Any company contracting an information destruction service should require that it provide them with a signed testimonial, documenting the date that the materials were destroyed. The certificate of destruction, as it is commonly referred, is an important legal record of compliance with a retention schedule. It does not, however, effectively transfer the responsibility to maintain the confidentiality of the materials to the contractor.  A certificate of destruction does not relieve a company from its obligation to keep information confidential.

If private information surfaces after the vendor accepts it the court is bound to question the process by which the particular contractor was selected. Any company not showing due diligence in their selection of a contractor that is capable of providing the necessary security could be found negligent.

From a practical standpoint, if proprietary or private information is lost or leaked by the fraud or negligence of a vendor, the obligations of that vendor are irrelevant.
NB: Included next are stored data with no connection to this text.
Relaxed structures: TaNb2BiO10

In TaNb2BiO10, one Nb atom in 4 (site 1 of 2) was replaced by Mo, Sn or Hf. All runs used one cell of 28 atoms, in which the atoms and the lattice relaxed.

Mo substituting for Nb (site 1 of 2) in TaNb2BiO10 (Amm2), 1 in 4, spin-polarized, relaxed in PBE:
28
Lattice="0 -7.3573 0.1371 7.2282 0 0 0 -0.1831 9.6096" pbc="T T T"
O 7.226 -7.011 0.148
O 3.612 -3.387 0.198
O 1.82 -0.524 1.613
O 5.404 -0.524 1.613
Mo 7.226 -0.153 1.832
O 1.562 -3.916 2.029
Ta 3.612 -3.899 2.016
O 5.662 -3.916 2.029
O 3.612 -5.588 2.752
Bi 3.612 -0.38 2.832
O 7.226 -6.098 2.954
Nb 7.226 -3.615 2.975
O 7.226 -1.731 3.002
O 3.612 -2.537 3.291
O 7.226 -3.958 4.836
O 3.612 -7.358 5.088
O 1.963 -3.546 6.563
O 5.261 -3.546 6.563
Nb 7.226 -3.734 6.782
O 1.583 -7.316 6.917
Ta 3.612 -7.303 6.936
O 5.641 -7.316 6.917
Bi 3.612 -3.579 7.734
O 7.226 -5.225 7.777
O 7.226 -2.038 7.791
Nb 7.226 -7.481 7.855
O 3.612 -5.686 7.9
O 3.612 -1.475 7.902

Sn substituting for Nb (site 1 of 2) in TaNb2BiO10 (Amm2), 1 in 4, spin-polarized, relaxed in PBE:
28
Lattice="0 -7.3336 0 7.3137 0 0 0 0 9.7045" pbc="T T T"
O 3.657 -3.667 0.116
O 2.048 0 1.677
O 5.266 0 1.677
Sn 0 0 1.886
Ta 3.657 -3.667 1.995
O 1.653 -3.667 2.055
O 5.661 -3.667 2.055
O 0 -5.616 2.877
O 0 -1.718 2.877
Bi 3.657 0 2.889
O 3.657 -5.22 3.046
Nb 0 -3.667 2.982
O 3.657 -2.114 3.046
O 0 -3.667 4.873
O 3.657 0 4.961
O 1.999 -3.667 6.59
O 5.315 -3.667 6.59
Nb 0 -3.667 6.8
O 1.637 0 6.838
Ta 3.657 0 6.846
O 5.676 0 6.838
O 0 -5.272 7.741
Bi 3.657 -3.667 7.739
O 0 -2.061 7.741
Nb 0 0 7.752
O 3.657 -5.772 7.889
O 3.657 -1.561 7.889
O 0 0 9.597

Hf substituting for Nb (site 1 of 2) in TaNb2BiO10 (Amm2), 1 in 4, spin-polarized, relaxed in PBE:
28
Lattice="0 -7.3411 0 7.3592 0 0 0 0 9.7542" pbc="T T T"
O 3.68 -3.671 0.135
Hf 0 0 1.809
O 2.043 0 1.81
O 5.316 0 1.81
Ta 3.68 -3.671 2.017
O 1.676 -3.671 2.106
O 5.683 -3.671 2.106
O 0 -5.61 2.797
O 0 -1.731 2.797
Nb 0 -3.671 3.002
Bi 3.68 0 2.952
O 3.68 -5.23 3.061
O 3.68 -2.111 3.061
O 0 -3.671 4.891
O 3.68 0 5.006
O 2.009 -3.671 6.656
O 5.35 -3.671 6.656
Nb 0 -3.671 6.822
O 1.659 0 6.845
O 5.7 0 6.845
Ta 3.68 0 6.897
O 0 -5.284 7.745
O 0 -2.057 7.745
Nb 0 0 7.726
Bi 3.68 -3.671 7.793
O 3.68 -5.784 7.948
O 3.68 -1.557 7.948
O 0 0 9.576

The firm whose information falls into the wrong hands stands to lose the most, either from loss of business, prosecution or unfavorable publicity.

Since a business cannot transfer its responsibility to maintain confidentiality, it must be certain that it is dealing with a reputable company with superior security procedures. Unfortunately, there are those information destruction services that provide certificates of destruction while having no semblance of security and, in some cases, no destruction process available to them. Anyone interested in contracting a data destruction service is advised to thoroughly review their policies and procedures, conduct an initial site audit and conduct subsequent unannounced audits. On-site document destruction is also an option in most cities.